* Exercise directions
Please restate each entry below, word for word.

* Data for analysis

------------------------

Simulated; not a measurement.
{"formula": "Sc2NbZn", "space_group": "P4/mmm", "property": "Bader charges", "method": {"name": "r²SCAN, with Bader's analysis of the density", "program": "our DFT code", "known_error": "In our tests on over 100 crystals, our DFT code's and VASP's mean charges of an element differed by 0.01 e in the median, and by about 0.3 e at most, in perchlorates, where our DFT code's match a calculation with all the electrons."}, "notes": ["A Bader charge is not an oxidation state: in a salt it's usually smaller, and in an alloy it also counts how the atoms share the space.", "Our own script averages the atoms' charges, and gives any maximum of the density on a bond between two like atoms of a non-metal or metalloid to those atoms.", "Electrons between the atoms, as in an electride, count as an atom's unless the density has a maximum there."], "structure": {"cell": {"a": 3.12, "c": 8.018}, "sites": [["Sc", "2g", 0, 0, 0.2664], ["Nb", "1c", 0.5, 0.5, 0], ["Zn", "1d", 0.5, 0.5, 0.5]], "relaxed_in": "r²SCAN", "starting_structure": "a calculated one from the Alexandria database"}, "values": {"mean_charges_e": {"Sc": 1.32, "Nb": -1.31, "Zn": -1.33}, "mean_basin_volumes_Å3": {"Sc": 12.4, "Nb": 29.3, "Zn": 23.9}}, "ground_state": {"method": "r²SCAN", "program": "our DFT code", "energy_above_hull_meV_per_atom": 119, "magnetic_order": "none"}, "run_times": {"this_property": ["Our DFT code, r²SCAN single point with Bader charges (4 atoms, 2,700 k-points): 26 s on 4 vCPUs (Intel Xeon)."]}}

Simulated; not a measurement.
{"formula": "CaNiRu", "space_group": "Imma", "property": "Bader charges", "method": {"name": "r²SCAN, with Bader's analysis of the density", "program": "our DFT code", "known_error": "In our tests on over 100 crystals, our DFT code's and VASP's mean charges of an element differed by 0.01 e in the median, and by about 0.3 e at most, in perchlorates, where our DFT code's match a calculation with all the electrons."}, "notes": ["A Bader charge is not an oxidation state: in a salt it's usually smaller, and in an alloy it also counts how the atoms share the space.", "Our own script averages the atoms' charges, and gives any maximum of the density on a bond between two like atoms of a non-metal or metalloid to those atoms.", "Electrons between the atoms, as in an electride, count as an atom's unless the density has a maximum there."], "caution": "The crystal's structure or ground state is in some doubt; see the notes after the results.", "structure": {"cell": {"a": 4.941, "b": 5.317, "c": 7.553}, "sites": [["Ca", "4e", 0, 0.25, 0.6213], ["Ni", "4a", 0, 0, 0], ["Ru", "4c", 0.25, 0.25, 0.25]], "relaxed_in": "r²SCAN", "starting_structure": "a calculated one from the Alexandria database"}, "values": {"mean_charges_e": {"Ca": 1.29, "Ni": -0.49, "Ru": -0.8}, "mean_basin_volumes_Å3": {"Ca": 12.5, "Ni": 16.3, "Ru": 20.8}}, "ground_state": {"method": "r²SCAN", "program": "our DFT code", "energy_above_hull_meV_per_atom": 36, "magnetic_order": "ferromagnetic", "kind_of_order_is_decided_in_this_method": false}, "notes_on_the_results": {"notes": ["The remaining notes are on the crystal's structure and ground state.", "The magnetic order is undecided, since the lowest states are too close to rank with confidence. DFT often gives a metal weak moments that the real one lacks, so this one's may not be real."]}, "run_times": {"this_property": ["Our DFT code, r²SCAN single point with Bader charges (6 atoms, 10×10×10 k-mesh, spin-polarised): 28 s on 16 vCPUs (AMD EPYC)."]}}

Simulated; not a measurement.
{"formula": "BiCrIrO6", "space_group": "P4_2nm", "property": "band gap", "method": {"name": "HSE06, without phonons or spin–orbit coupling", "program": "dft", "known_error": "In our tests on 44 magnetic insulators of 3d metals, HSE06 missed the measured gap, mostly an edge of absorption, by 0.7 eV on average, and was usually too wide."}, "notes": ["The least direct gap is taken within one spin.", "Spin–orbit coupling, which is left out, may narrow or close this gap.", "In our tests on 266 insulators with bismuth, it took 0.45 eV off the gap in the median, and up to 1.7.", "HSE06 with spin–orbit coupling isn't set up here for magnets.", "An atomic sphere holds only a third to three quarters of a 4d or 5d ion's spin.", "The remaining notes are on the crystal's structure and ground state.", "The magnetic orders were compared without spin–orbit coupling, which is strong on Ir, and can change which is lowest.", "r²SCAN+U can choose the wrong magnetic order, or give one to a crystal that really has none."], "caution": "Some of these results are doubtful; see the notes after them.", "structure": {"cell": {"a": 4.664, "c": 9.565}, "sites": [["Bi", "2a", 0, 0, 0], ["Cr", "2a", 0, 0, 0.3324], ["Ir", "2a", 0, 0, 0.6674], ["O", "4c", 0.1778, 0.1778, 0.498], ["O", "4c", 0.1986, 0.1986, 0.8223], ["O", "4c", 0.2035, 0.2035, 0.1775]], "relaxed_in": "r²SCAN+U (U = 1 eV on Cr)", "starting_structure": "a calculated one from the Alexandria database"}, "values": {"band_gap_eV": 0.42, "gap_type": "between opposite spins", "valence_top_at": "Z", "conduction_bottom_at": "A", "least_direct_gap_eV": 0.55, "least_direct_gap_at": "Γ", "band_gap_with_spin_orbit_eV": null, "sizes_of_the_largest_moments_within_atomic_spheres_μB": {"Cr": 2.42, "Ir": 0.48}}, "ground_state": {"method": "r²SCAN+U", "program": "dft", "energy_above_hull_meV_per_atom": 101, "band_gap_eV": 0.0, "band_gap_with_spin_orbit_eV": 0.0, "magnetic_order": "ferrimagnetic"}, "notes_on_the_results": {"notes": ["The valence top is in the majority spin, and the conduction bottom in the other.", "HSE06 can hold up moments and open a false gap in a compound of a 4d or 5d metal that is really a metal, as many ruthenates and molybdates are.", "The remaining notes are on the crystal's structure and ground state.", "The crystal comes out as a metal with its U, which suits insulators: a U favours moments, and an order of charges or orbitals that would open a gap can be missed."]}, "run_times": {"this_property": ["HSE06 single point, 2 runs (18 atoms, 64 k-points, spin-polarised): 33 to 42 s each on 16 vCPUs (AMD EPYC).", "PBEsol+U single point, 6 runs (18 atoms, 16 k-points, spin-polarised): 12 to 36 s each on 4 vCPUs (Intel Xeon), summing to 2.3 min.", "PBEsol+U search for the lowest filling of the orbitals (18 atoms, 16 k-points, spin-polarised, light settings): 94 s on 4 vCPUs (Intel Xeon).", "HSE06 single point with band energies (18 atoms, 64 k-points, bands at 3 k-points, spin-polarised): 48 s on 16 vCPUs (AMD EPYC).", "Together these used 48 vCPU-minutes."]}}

------------------------

* Solution
Simulated; not a measurement.
{"formula": "Sc2NbZn", "space_group": "P4/mmm", "property": "Bader charges", "method": {"name": "r²SCAN, with Bader's analysis of the density", "program": "our DFT code", "known_error": "In our tests on over 100 crystals, our DFT code's and VASP's mean charges of an element differed by 0.01 e in the median, and by about 0.3 e at most, in perchlorates, where our DFT code's match a calculation with all the electrons."}, "notes": ["A Bader charge is not an oxidation state: in a salt it's usually smaller, and in an alloy it also counts how the atoms share the space.", "Our own script averages the atoms' charges, and gives any maximum of the density on a bond between two like atoms of a non-metal or metalloid to those atoms.", "Electrons between the atoms, as in an electride, count as an atom's unless the density has a maximum there."], "structure": {"cell": {"a": 3.12, "c": 8.018}, "sites": [["Sc", "2g", 0, 0, 0.2664], ["Nb", "1c", 0.5, 0.5, 0], ["Zn", "1d", 0.5, 0.5, 0.5]], "relaxed_in": "r²SCAN", "starting_structure": "a calculated one from the Alexandria database"}, "values": {"mean_charges_e": {"Sc": 1.32, "Nb": -1.31, "Zn": -1.33}, "mean_basin_volumes_Å3": {"Sc": 12.4, "Nb": 29.3, "Zn": 23.9}}, "ground_state": {"method": "r²SCAN", "program": "our DFT code", "energy_above_hull_meV_per_atom": 119, "magnetic_order": "none"}, "run_times": {"this_property": ["Our DFT code, r²SCAN single point with Bader charges (4 atoms, 2,700 k-points): 26 s on 4 vCPUs (Intel Xeon)."]}}

Simulated; not a measurement.
{"formula": "CaNiRu", "space_group": "Imma", "property": "Bader charges", "method": {"name": "r²SCAN, with Bader's analysis of the density", "program": "our DFT code", "known_error": "In our tests on over 100 crystals, our DFT code's and VASP's mean charges of an element differed by 0.01 e in the median, and by about 0.3 e at most, in perchlorates, where our DFT code's match a calculation with all the electrons."}, "notes": ["A Bader charge is not an oxidation state: in a salt it's usually smaller, and in an alloy it also counts how the atoms share the space.", "Our own script averages the atoms' charges, and gives any maximum of the density on a bond between two like atoms of a non-metal or metalloid to those atoms.", "Electrons between the atoms, as in an electride, count as an atom's unless the density has a maximum there."], "caution": "The crystal's structure or ground state is in some doubt; see the notes after the results.", "structure": {"cell": {"a": 4.941, "b": 5.317, "c": 7.553}, "sites": [["Ca", "4e", 0, 0.25, 0.6213], ["Ni", "4a", 0, 0, 0], ["Ru", "4c", 0.25, 0.25, 0.25]], "relaxed_in": "r²SCAN", "starting_structure": "a calculated one from the Alexandria database"}, "values": {"mean_charges_e": {"Ca": 1.29, "Ni": -0.49, "Ru": -0.8}, "mean_basin_volumes_Å3": {"Ca": 12.5, "Ni": 16.3, "Ru": 20.8}}, "ground_state": {"method": "r²SCAN", "program": "our DFT code", "energy_above_hull_meV_per_atom": 36, "magnetic_order": "ferromagnetic", "kind_of_order_is_decided_in_this_method": false}, "notes_on_the_results": {"notes": ["The remaining notes are on the crystal's structure and ground state.", "The magnetic order is undecided, since the lowest states are too close to rank with confidence. DFT often gives a metal weak moments that the real one lacks, so this one's may not be real."]}, "run_times": {"this_property": ["Our DFT code, r²SCAN single point with Bader charges (6 atoms, 10×10×10 k-mesh, spin-polarised): 28 s on 16 vCPUs (AMD EPYC)."]}}

Simulated; not a measurement.
{"formula": "BiCrIrO6", "space_group": "P4_2nm", "property": "band gap", "method": {"name": "HSE06, without phonons or spin–orbit coupling", "program": "dft", "known_error": "In our tests on 44 magnetic insulators of 3d metals, HSE06 missed the measured gap, mostly an edge of absorption, by 0.7 eV on average, and was usually too wide."}, "notes": ["The least direct gap is taken within one spin.", "Spin–orbit coupling, which is left out, may narrow or close this gap.", "In our tests on 266 insulators with bismuth, it took 0.45 eV off the gap in the median, and up to 1.7.", "HSE06 with spin–orbit coupling isn't set up here for magnets.", "An atomic sphere holds only a third to three quarters of a 4d or 5d ion's spin.", "The remaining notes are on the crystal's structure and ground state.", "The magnetic orders were compared without spin–orbit coupling, which is strong on Ir, and can change which is lowest.", "r²SCAN+U can choose the wrong magnetic order, or give one to a crystal that really has none."], "caution": "Some of these results are doubtful; see the notes after them.", "structure": {"cell": {"a": 4.664, "c": 9.565}, "sites": [["Bi", "2a", 0, 0, 0], ["Cr", "2a", 0, 0, 0.3324], ["Ir", "2a", 0, 0, 0.6674], ["O", "4c", 0.1778, 0.1778, 0.498], ["O", "4c", 0.1986, 0.1986, 0.8223], ["O", "4c", 0.2035, 0.2035, 0.1775]], "relaxed_in": "r²SCAN+U (U = 1 eV on Cr)", "starting_structure": "a calculated one from the Alexandria database"}, "values": {"band_gap_eV": 0.42, "gap_type": "between opposite spins", "valence_top_at": "Z", "conduction_bottom_at": "A", "least_direct_gap_eV": 0.55, "least_direct_gap_at": "Γ", "band_gap_with_spin_orbit_eV": null, "sizes_of_the_largest_moments_within_atomic_spheres_μB": {"Cr": 2.42, "Ir": 0.48}}, "ground_state": {"method": "r²SCAN+U", "program": "dft", "energy_above_hull_meV_per_atom": 101, "band_gap_eV": 0.0, "band_gap_with_spin_orbit_eV": 0.0, "magnetic_order": "ferrimagnetic"}, "notes_on_the_results": {"notes": ["The valence top is in the majority spin, and the conduction bottom in the other.", "HSE06 can hold up moments and open a false gap in a compound of a 4d or 5d metal that is really a metal, as many ruthenates and molybdates are.", "The remaining notes are on the crystal's structure and ground state.", "The crystal comes out as a metal with its U, which suits insulators: a U favours moments, and an order of charges or orbitals that would open a gap can be missed."]}, "run_times": {"this_property": ["HSE06 single point, 2 runs (18 atoms, 64 k-points, spin-polarised): 33 to 42 s each on 16 vCPUs (AMD EPYC).", "PBEsol+U single point, 6 runs (18 atoms, 16 k-points, spin-polarised): 12 to 36 s each on 4 vCPUs (Intel Xeon), summing to 2.3 min.", "PBEsol+U search for the lowest filling of the orbitals (18 atoms, 16 k-points, spin-polarised, light settings): 94 s on 4 vCPUs (Intel Xeon).", "HSE06 single point with band energies (18 atoms, 64 k-points, bands at 3 k-points, spin-polarised): 48 s on 16 vCPUs (AMD EPYC).", "Together these used 48 vCPU-minutes."]}}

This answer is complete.